In the Market for Data Science Software? Ask Vendors These Questions Before You Buy.

By Gregg Spivack

Vice President of Client Services, NPI

October 21, 2019

Interested in learning more about NPI’s services?

Contact Us

Data science software is a hot market. How hot? As things stand currently, VCs are racing to support the hypergrowth happening across the vendor landscape, and new AI solutions are cropping up daily to solve problems ranging from inventory forecasting to fraud detection (and everything outside and in between).

Meanwhile, enterprise interest in data science solutions is just starting to percolate. If your business falls in the “interested” category, you’re probably wondering how to navigate the sea of vendors and offerings in what is still a nascent solution category.

In this post, we share a few questions to help you more clearly define your data science software requirements so you can select the right vendor and negotiate effectively. Our focus is primarily on the tools for authoring data science and analytics products rather than specific industry or vertical solutions.

3 Questions For Your Data Science Software Vendor Shortlist

Does your software focus more on prototyping or production?

(Spoiler: It can only be one.)

Every vendor will claim their tool addresses the full data science lifecycle. Meaning, they will claim their tools are for BOTH prototyping and production work.  The data science process is more iterative in nature than traditional computer programming. Meaning planning gets you only so far, and instead, there is a lot of learning in the data that will change or completely redirect the project’s objectives. For that reason, “production” data science work should be separated from prototyping.

Explore further by asking “who is the target user of the solution?” Is it for users of traditional Excel/Alteryx (point and click-like tools)? Is it for coders (R, Python, SAS, Stata)? If the answer is yes to any of these it is likely for prototyping.

If the vendor leads with Git integration, CI/CD (continuous integration/continuous delivery), or if they reference users writing in Java, Python, Scala or similar, odds are that they are targeting “production” use cases.

How can the software integrate with how my analysts and data scientists already do work?

(Spoiler: It better!)

There is a universal truth in IT process management: once you know how to do something one way, there must be a very compelling reason to learn a new process. If your analysts use Excel, Alteryx, Dataiku, Trifacta, Tableau Prep or some other tool to prepare data, you should assume they will never change. For that reason, any software should work alongside these tools with tight integration rather than assume you can sunset the old software.

Take an inventory of your data access, data prep, model building and visualization tools. An example stack might be:

  • Access: Alation
  • Prep: Trifacta/Alteryx/Domino Data Labs
  • Modeling: DataRobot/Domino Data Labs
  • Visualization: Tableau

Then require your vendor to show how a person using those tools would use their solution to augment a workflow in a productivity-enhancing way.

How do your pricing models and quantity discounts align with our budget and deployment requirements?

(Spoiler: Whatever the answer, validate.)

There are several alternative routes for pricing.
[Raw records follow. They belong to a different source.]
Computed values

Compound	Space group	System	Method	Remark	Result
non-crystalline In-Zn oxide of metal composition In:Zn = 5:1	-	In atom (bonded to 6 O; 3.91 Å from the defect) at interstitial H (charge -1; as a hydroxyl; nearest metals In at 2.6 Å, In at 2.7 Å, In at 2.8 Å, In at 2.9 Å and In at 2.9 Å)	LAK on r²SCAN geometries	such values missed their lab check, which had only other elements; a learned potential made the glass; it may ionize in a larger cell; metals trap two of the electrons, and in HSE06 such forms are almost never as stable as charge +1; includes a lasting rearrangement of the glass	¹¹⁵In quadrupolar coupling constant C_Q 331 MHz
atomic Si adsorbed on the Pd/Si-terminated (11-21) facet of Pd2Si (structure type Fe2P)	-	top atoms shifted to the lowest form found in the cut's own cell	RPBE	the same calculation in r2SCAN missed its lab check on pure metals' adatoms; the crystal distorts easily, so it may depend on the cell; the path runs obliquely to this direction	migration barrier along [11-2] 0.60 eV; Ea of diffusion ∥ [11-2], formation energy included, stoichiometric crystal at 300 °C 1.34 eV; migration energy perpendicular to [11-2] 0.60 eV; activation energy for diffusion perpendicular to [11-2] (formation + migration), stoichiometric crystal at 300 °C 1.34 eV
amorphous In-Ga-Zn-O (In:Ga:Zn = 4:1:1)	-	O atom (bonded to 2 In and 1 Ga; 2.79 Å from the defect) at an O vacancy holding two H (charge +2; as one H on metal and a hydroxyl; the missing O was bonded to 3 In and 1 Ga; nearest metals In at 2.2 Å, In at 2.2 Å, In at 2.3 Å, Ga at 2.4 Å and In at 3.1 Å)	r2SCAN	not checked against measurements; a learned potential made the glass; without the cell's charged background, about 0.2 eV higher per unit of positive charge; with the core hole its sign may differ	O 1s binding energy shift in the initial-state approximation, relative to the O mean in the pristine film 0.64 eV; initial-state contribution to the O 1s binding energy shift, referenced to the same atom with no defect present 0.47 eV
zirconium disilicide	Cmcm	off-center substitutional Co at the Zr site	RPBE + defect scattering theory	not checked against measurements	Δρ0,avg/c in the dilute limit 75.8 μΩ cm per at.%
isolated Ag adatom on Cu(100) under 1.5% biaxial tensile strain	-	-	transition-state theory on r²SCAN+rVV10	not checked against measurements	site-to-site jump frequency per path along the easiest direction at 25 °C 34000 s⁻¹; site-to-site jump frequency per path along the easiest direction at 100 °C 1.3e+06 s⁻¹; site-to-site jump frequency per path along the easiest direction at 250 °C 8.1e+07 s⁻¹; site-to-site jump frequency per path along the easiest direction at 400 °C 8e+08 s⁻¹
amorphous In-Ga-Zn-O (In:Ga:Zn = 1:3:2)	-	Ga atom (bonded to 4 O; 2.64 Å from the defect) at an O vacancy (charge +2; the missing O was bonded to 1 In and 3 Ga; nearest metals Ga at 2.2 Å, In at 2.3 Å, Ga at 2.5 Å, Ga at 2.6 Å and Ga at 3.0 Å)	r2SCAN	such values missed their lab check; a learned potential made the glass	NQCC C_Q for Ga-71 29.9 MHz; EFG asymmetry parameter η 0.63
the reaction CH2C* → CH2* + C* on Ir(211)	-	-	rev-vdW-DF2	this method missed its lab check	transition-state energy relative to the adsorbed reactant 1.61 eV
amorphous phase of InGaZnO4 (3 K/ps quench)	-	Ga atom (bonded to 4 O; 3.20 Å from the defect) at an O vacancy holding one H (charge +1; as H on metal; the missing O was bonded to 1 Ga and 3 Zn; nearest metals Ga at 1.8 Å, Zn at 1.9 Å, Zn at 2.9 Å, Zn at 3.1 Å and Ga at 3.3 Å)	r2SCAN	such values missed their lab check; a learned potential made the glass; includes a lasting rearrangement of the glass	NQCC C_Q for Ga-71 30.2 MHz; EFG asymmetry parameter η 0.60
*SiHN(C(CH3)(NCH3))(CH3) → *Me-amd + *SiH on RuSi(110) (CsCl type, Ru/Si-term.)	-	Me-amd: N,N'-dimethylacetamidinate	rev-vdW-DF2	not checked against measurements	ΔE_rxn (species adsorbed separately) 0.25 eV
the gas-phase reaction HfCpCl3 + cyclo[NHSiH2NHSiH2] → Hf(cyclo[NSiH2NHSiH2])CpCl2 + HCl	-	second reactant: a molecular model of a silazane ring of two Si; surface modeled: silicon nitride	ωB97M-V//ωB97X-D3(BJ)	-	Eckart-barrier tunneling enhancement factor at the highest saddle point at 100 °C 1; Eckart-barrier tunneling enhancement factor at the highest saddle point at 200 °C 1; Eckart-barrier tunneling enhancement factor at the highest saddle point at 300 °C 1; Eckart-barrier tunneling enhancement factor at the highest saddle point at 400 °C 1
WO3 (amorphous, OH: 4.1 nm⁻², W native oxide model) vs SiO2 (amorphous, OH: 4.1 nm⁻²)	-	initial uptake of Mo(C6H6)2 with no inhibitor, precursor at 10 Pa	transition-state theory on r²SCAN+rVV10 (no better than guessing on published processes)	this method missed its lab check on sticking probabilities; first steps on ideal surfaces, not a film's selectivity; one patch of a glass that a learned potential made; the limits are for a further step that takes 1 s or no time; the slab has a lower form; this approach missed its lab check on selectivity; uptake on SiO2 may be too low; uptake on oxidised W is rough	lower limit of log10 of the uptake rate on oxidized W over that on SiO2 at 150 °C 1.6; lower limit of log10 of the uptake rate on oxidized W over that on SiO2 at 250 °C 1.4; lower limit of log10 of the uptake rate on oxidized W over that on SiO2 at 350 °C 1.2; upper end of the estimated range of log10 of the oxidized W to SiO2 uptake rate ratio at 150 °C 7.3; upper end of the estimated range of log10 of the oxidized W to SiO2 uptake rate ratio at 250 °C 9.4; upper end of the estimated range of log10 of the oxidized W to SiO2 uptake rate ratio at 350 °C 7.6
Ag–Ir pair (neutral atoms, isolated)	-	lowest electronic state found, relative to the separate atoms	scalar-relativistic PBE0	not checked against measurements; lacks spin-orbit coupling, which matters here	E_int at R = 1.1 Å 168.0 eV; E_int at R = 1.2 Å 107.8 eV; E_int at R = 1.3 Å 69.35 eV; E_int at R = 1.4 Å 44.39 eV; E_int at R = 1.5 Å 28.32 eV; E_int at R = 1.6 Å 17.91 eV
an O vacancy in amorphous Ga-Zn oxide (Ga:Zn = 1:5)	-	mean over samples	HSE06 (relaxed in HSE06)	a learned potential made the glass; not checked against measurements	long-range migration barrier from the lowest-energy site, charge state +2 1.52 eV
isolated slab of 5 cation layers cut parallel to the (010) plane of β-Ga2O3 (space group C2/m)	-	indexed on a 12.2 × 3.0 × 5.8 Å cell, bare	one-shot HSE06 on r²SCAN+rVV10 orbitals and geometries	this method missed its lab check; it may have no barrier to the lower form; only metastable; the k-mesh can miss a band edge	ionisation energy I from bulk Ev at the face with higher E_vac 9.29 eV; bulk-based ionization potential (IP) of the surface with lower E_vac 8.52 eV
cubic boron arsenide	-	arsenic-on-boron antisite defect (AsB), in its lowest form at each charge	r2SCAN	not checked against measurements	relaxation volume in charge state +1 with the Fermi level at the valence band maximum 18.1 Å³; defect relaxation volume in charge state +1 at EF = E_CBM 17.0 Å³; formation energy shift per percent of tensile biaxial (001) strain, q = +1, at EF = EV -245 meV/%; dE^f/dε under [110] uniaxial tension, charge state +1, EF = EV -120 meV/%
He–N pair (neutral atoms, isolated)	-	lowest electronic state found, relative to the separate atoms	scalar-relativistic CCSD(T)	not checked against measurements	E_int at R = 2 Å 0.267 eV; E_int at R = 2.2 Å 0.119 eV; E_int at R = 2.4 Å 0.051 eV; E_int at R = 2.6 Å 0.020 eV
gas-phase dissociative electron attachment e⁻ + SiH3(OtBu) → SiH2(OtBu) + H⁻	-	-	B2GP-PLYP-D3(BJ)//ωB97X-D3(BJ)	not checked against measurements	0 K thermochemical limit for the reaction 3.32 eV
layered hexagonal (held flat) GaN with Sc on 16.7% of the cation sites	-	clamped to the wurtzite phase's (0001) plane at +1% biaxial strain, one quasi-random Ga40Sc8N48 cell	PBEsol	the same calculation in HSE06 missed its lab check	calculated band-gap energy (counting any defect levels) 1.81 eV
splitting of AlI(g) into atomic aluminum and atomic iodine	-	-	ωB97M-V//ωB97X-D3(BJ)	not checked against measurements	bond dissociation energy at 0 K 3.69 eV
gas-phase dissociation SiMe(OH)2 → SiMe(OH) + OH	-	-	ωB97M-V//ωB97X-D3(BJ)	not checked against measurements	bond dissociation energy at 0 K 3.77 eV
an O vacancy near the interface of GeO2 on Ge(001)	-	5.1 Å into the amorphous GeO2 from interface 2, total charge 0, reaction: Ge-Ge + H2 → Ge-H + H-Ge	HISS + transition-state theory with a kT/h prefactor	one path at one site in one model; may include a change elsewhere in the stack; not checked against measurements	common logarithm of the forward rate coefficient in s⁻¹, with zero-point correction, at 125 °C -8.2; common logarithm of the forward rate coefficient in s⁻¹, with zero-point correction, at 400 °C 0.6; common logarithm of the zero-point-corrected back-reaction rate in s⁻¹ at 125 °C -23.3; common logarithm of the zero-point-corrected back-reaction rate in s⁻¹ at 400 °C -8.3
formation of the POCl⁺/Cl⁻ ion pair in electron collisions with free POCl2 molecules	-	-	B2GP-PLYP-D3(BJ)//ωB97X-D3(BJ)	not checked against measurements	0 K thermochemical limit for the reaction 9.05 eV
the reaction CH3N(C)CH2* + O* → CH3N(C)CH* + OH* on Ni(111)	-	-	harmonic transition-state theory on r²SCAN+rVV10//rev-vdW-DF2	the same calculation in rev-vdW-DF2 missed its lab check on barriers	lg(kf/s⁻¹) at 200 °C, site-normalised, unit coverages -0.7; lg(kf/s⁻¹) at 300 °C, site-normalised, unit coverages 1.8; lg(kf/s⁻¹) at 400 °C, site-normalised, unit coverages 3.6; log10 of the backward rate constant in site⁻¹ s⁻¹ at 300 °C and unit coverages 2.0
Al-doped stepped Mo(321) (one dopant atom on the Mo site 2.3 Å below the surface)	-	-	BEEF-vdW on rescaled rev-vdW-DF2 geometries	the same calculation in rev-vdW-DF2 missed its lab check on pure metals	substitutional formation energy E_form (Al supplied by solid aluminum, Mo removed to solid molybdenum) -0.50 eV; seg. energy (ref. like site at depth 4.0 Å, negative favors this site) 0.03 eV
AlSb	F-43m	interstitial Mg	r²SCAN+rVV10	-	net atomic charge of Mg from Bader analysis, defect charge state +2 1.62 e
monoclinic zirconium oxide	P21/c	zirconium vacancy (VZr), charge -3, spin 1/2, about C1 symmetry, nucleus: Zr with 7 O at 1.92 to 2.32 Å, 2.12 Å from the atom with the most spin	HSE06	this charge is never the stable one; the isotropic part is numerically unsure by about 3 MHz; the isotropic part lacks core polarization	⁹¹Zr principal hyperfine coupling constant of smallest magnitude 7.92 MHz; ⁹¹Zr principal hyperfine coupling constant of intermediate magnitude 11.5 MHz; zirconium-91 principal hyperfine coupling (largest in magnitude) 12.7 MHz
bare (10-10) face of AlN	-	Cl atom (bonded to Al of the surface) of reacted SiCl4 (split into Cl3Si (on Al and N) and Cl (on Al)), coverage 1.08 per nm²	r²SCAN on r²SCAN+rVV10 geometries	other products may be lower	Q_Bader of Cl (ground state) -0.81 e; Bader charge of Cl with the core hole (hole charge included) -0.02 e; ΔN_Bader of the adsorbate (core-hole state minus ground state, overestimates charge transfer) 0.16
wurtzite zinc(II) oxide	P63mc	nitrogen–nitrogen complex (NO–NO), charge +1, spin 1/2, about C1 symmetry, nucleus: N with 1 N at 1.18 Å and 2 Zn at 2.10 to 2.16 Å, part of the defect and with the most spin	r²SCAN on HSE06 geometries	this charge is never the stable one; in a test radical the isotropic part was over 25% off the all-electron value	¹⁴N isotropic hyperfine coupling constant 20.5 MHz; dipolar hyperfine coupling T of ¹⁴N (A∥ = A_iso + 2T) 24.7 MHz
third transition state in the aqueous cleavage of the Ge-O bond of Ge(OH)3-OSi(OH)3 (a cluster model of SiGe's oxide) by acid hydrolysis with H3O⁺	-	3 further explicit waters, etchant at 1 mol/L, associative path; at this point: Ge-O breaks and H transfer	ωB97M-V/SMD//B3LYP-D4	-	bond order (Wiberg) of the Ge–O linkage to the departing fragment 0.17; IAO partial charge of the central Ge 1.78 e; IAO charge on the leaving O -0.85 e
4H-silicon carbide	-	fluorine atom occupying a carbon lattice site (FC), on the hexagonal site of C, net spin 1 μB at charge 0 and 0 μB at charge -1, in a metastable form at charge 0	r2SCAN	such barriers missed their lab check, and real ones can be far lower	height of the crossing point above the initial-state minimum in the configuration coordinate diagram, electron capture at q = 0 0.06 eV; nonradiative electron capture barrier in the Marcus approximation, charge state 0 before capture 0.07 eV
non-crystalline In-Ga oxide of metal composition In:Ga = 1:1	-	Ga atom (bonded to 5 O; 3.24 Å from the defect) at an O vacancy holding one H (charge +1; as H on metal; the missing O was bonded to 3 In and 1 Ga; nearest metals Ga at 1.8 Å, In at 2.3 Å, In at 2.4 Å, Ga at 3.2 Å and In at 3.3 Å)	r2SCAN	not checked against measurements; a learned potential made the glass; without the cell's charged background, about 0.2 eV higher per unit of positive charge; with the core hole its sign may differ	Ga 1s binding energy shift in the initial-state approximation, relative to the Ga mean in the pristine film 0.32 eV; initial-state contribution to the Ga 1s binding energy shift, referenced to the same atom with no defect present 0.10 eV
a-Si3N4 with 4.3 NH2 sites and 4.3 NH sites per nm² of surface	-	N atom (bonded to 2 C and Hf; one of 3 alike) of intact adsorbed Hf(NMe2)4, coverage 0.86 per nm²	r²SCAN ΔSCF on r²SCAN+rVV10 geometries	its lab check passed, but had no case like this; one small patch, and a learned potential made the glass; the surface is metastable, as it has a lower form; a bond of the surface opens	N 1s core ionization energy (relative to the vacuum level of the surface with no adsorbate, calibrated using one experimental peak) 402.23 eV; N 1s relative binding energy (substrate line set to zero) 1.21 eV; initial-state contribution to the substrate-referenced nitrogen 1s binding-energy shift 0.98 eV; N 1s XPS shift due to final-state effects, measured from the substrate's own peak 0.23 eV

Most modern, cloud-first suppliers will have some pricing based on the consumption of their solution. A consumption-based pricing model is the best way to ensure the value of the software is aligned with the price the customer will pay. It will also ensure the internal selling of the solution will go a bit more smoothly. After all, if the data science software is not adopted, there will be no big price tag. Modern companies such as Databricks and Snowflake, like the major cloud providers, lead with these “buy-the-drink” pricing structures.

The alternatives to a consumption pricing model are server or user subscription models. In these scenarios, the total price will depend on size/number of servers or number of users, respectively. If this is the case, do some quick back-of-the-envelope calculations based upon the maximum size/number of servers or number of users to make sure the numbers make some sense relative to the business value you anticipate. In some cases, customers are considering a switch from legacy vendors like SAS or Teradata to an upstart software vendor – this “worst case” calculation is also relevant in those scenarios as you compare costs and benefits.